Exercise brief:
Gather each line of the records where "electronic" appears.
##### Exercise input #####
First-principles data

crystal  system  functional  remark  result
N2H4 on F-precovered Ir(111) (11.6 F/nm²)  periodic surface cell of 1.03 square nanometres  r2SCAN+rVV10//rev-vdW-DF2  the same calculation in rev-vdW-DF2 missed its lab check on clean surfaces  energy of adsorption (negative = exothermic) -4.68 eV; shift in adsorption energy vs. the clean surface (positive if weaker) -2.69 eV
hydroxylated (101) face of α-cristobalite SiO2 with 4.9 OH nm⁻² present as single silanols  band of the umbrella of SiH3 bonded to O (mixed with the Si-O stretch of O bonded to Hf and Si; antisymmetric Hf-O stretch of O bonded to Hf and Si; the higher in wavenumber of 2 such; one mode per cell) at the reacting site after the step Hf-O-H* + SiH3(NiPr2) → Hf-O-SiH3* + HNiPr2 (earlier: HfCl4 binds at O-H and loses Cl as HCl, then H2O replaces the grafted group's Cl with OH, releasing HCl (three times)), slab model with a cell area of 1.6 nm²  r2SCAN+rVV10  not checked against measurements; the product may have lower forms  per-cell infrared absorption intensity for light polarized normal to the surface 360 km/mol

Computed values

CsBi2F7 (Cmmm), +1.5% uniaxial strain along [001] by PBEsol → lowest Γ-point phonon frequency excluding acoustic modes (imaginary reported as negative) -56.35 cm^-1
ZrN (P-62m) by PBEsol → formation energy -1.59 eV/atom [measured: ZrN (rock-salt, Fm-3m): formation enthalpy -88 kcal/mol (298 K)]
MgCuAl (Imma), under 20 GPa by PBEsol → lowest Γ-point phonon frequency excluding acoustic modes (imaginary reported as negative) 120.3 cm^-1
SrCa3O4 (Pm-3m), biaxial ε_∥ = +2%, (001) plane by r2SCAN → volume 15.2 Å³/atom
Hf2Mo (Cmcm), under uniaxial strain of +2% in the [010] direction by LDA → density of states within about 0.2 eV of the Fermi energy 1.180 states/eV per atom
Pd5Sn7 (I4mm), under uniaxial strain of -1.5% in the [100] direction by r2SCAN+SOC → computed electronic band gap 0.00 eV
TaRu3 (Pm-3m) by HSE06 → computed electronic band gap 0.00 eV
CaAs2 (P21/m) by r2SCAN → isotropic Poisson ratio (VRH) 0.238, longitudinal acoustic velocity (polycrystalline average) 4.538 km s⁻¹, v_t (polycrystal) 2.662 km s⁻¹, Debye temperature from elastic constants 308.5 K
MoGeSi (I4mm) by BEEF-vdW → density of states within about 0.2 eV of the Fermi energy 0.135 states/eV per atom
Cs2AuSb (Cmcm) by LDA → volume 37.7 Å³/atom
BaCuAlSi2 (I-4m2) by HSE06 → volume 19.8 Å³/atom
α-FeSi2 by HSEsol → volume 11.8 Å³/atom [measured: volume 12.47 Å³/atom (diffraction)]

- CaIrSi (P4/nmm, no. 129): r²SCAN+rVV10 calculated band gap Eg 0.00 eV
- VBeGe (P63/mmc, no. 194): r²SCAN calculated band gap Eg 0.00 eV
- LaFeTcO6 (P1, no. 1): r²SCAN calculated band gap Eg 0.00 eV
- Pb2GaCl7 (P21/m, no. 11): HSE calculated band gap Eg 4.85 eV
- K2CuScF6 (Fm-3m, no. 225): HSE calculated band gap Eg 3.46 eV
- LiAl2NbO6 (R3, no. 146): r²SCANh calculated band gap Eg 5.12 eV
- TlNiCl3 (P63/mmc, no. 194): HSE calculated band gap Eg 4.21 eV
- Ba5SnSbI3 (Cm, no. 8): HSE calculated band gap Eg 0.37 eV
- PbCl2-type stannous chloride: GW (G0W0 from r²SCAN) calculated band gap Eg 4.76 eV [measured: band gap = 3.9 eV (300 K, diffuse reflectance)]
- K2LiAlN2 (Ibam, no. 72): r²SCAN calculated band gap Eg 2.23 eV
- K2S3O10 (C2, no. 5): HSE calculated band gap Eg 7.22 eV
- MoO3 (molybdenum trioxide) (Pm, no. 6): r²SCAN+U+rVV10 calculated band gap Eg 0.00 eV [measured: MoO3 (Pnma): band gap = 2.9 eV]
- Tl2Hg3Ge2Te8 (C2, no. 5): r²SCAN+rVV10 calculated band gap Eg 0.81 eV
- BaSrOI2 (Ima2, no. 46): HSE calculated band gap Eg 4.11 eV
- WOCl3 (P42/mnm): HSE calculated band gap Eg 1.00 eV
- SmCuO3 (Pnma, no. 62): r²SCAN (remark: 4f levels left out) calculated band gap Eg 0.73 eV
- HfMnPt2 (Fm-3m, no. 225): r²SCAN calculated band gap Eg 0.00 eV
- NaBiHf2O6 (R3, no. 146): HSE calculated band gap Eg 4.58 eV
- TlCl (thallium chloride) (I41/amd, no. 141): r²SCAN+rVV10 calculated band gap Eg 2.62 eV [measured: TlCl (cubic, Pm-3m): band gap = 3.2 eV]
- NpBC (Cmcm, no. 63): r²SCAN calculated band gap Eg 0.00 eV
- MgSiAs2 (magnesium silicon arsenide) (Pna21, no. 33): GW (G0W0 from r²SCAN) calculated band gap Eg 2.41 eV [measured: MgSiAs2 (I-42d): optical gap = 1.83 eV (at an unstated temperature)]
- bowieite (rhodium(III) sulfide): HSE calculated band gap Eg 1.15 eV [measured: band gap = 0.8 eV (orthorhombic, thermal gap)]
- pyrite-type SiP2 (Pa-3): HSE calculated band gap Eg 0.00 eV [measured: SiP2 (phase not stated): band gap = 2.0 eV]
- BaPa2O6 (Fm-3m, no. 225): HSE calculated band gap Eg 4.91 eV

r2SCAN+U+rVV10 predicts that NiS$_2$O$_6$F$_2$ (space group P$\bar{3}$, trigonal) has a main component V$_{zz}$ of the EFG tensor at F of 24.7 ×10²¹ V/m² and a F-site field-gradient asymmetry parameter of 0.00.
#####
Completed task:
Pd5Sn7 (I4mm), under uniaxial strain of -1.5% in the [100] direction by r2SCAN+SOC → computed electronic band gap 0.00 eV
TaRu3 (Pm-3m) by HSE06 → computed electronic band gap 0.00 eV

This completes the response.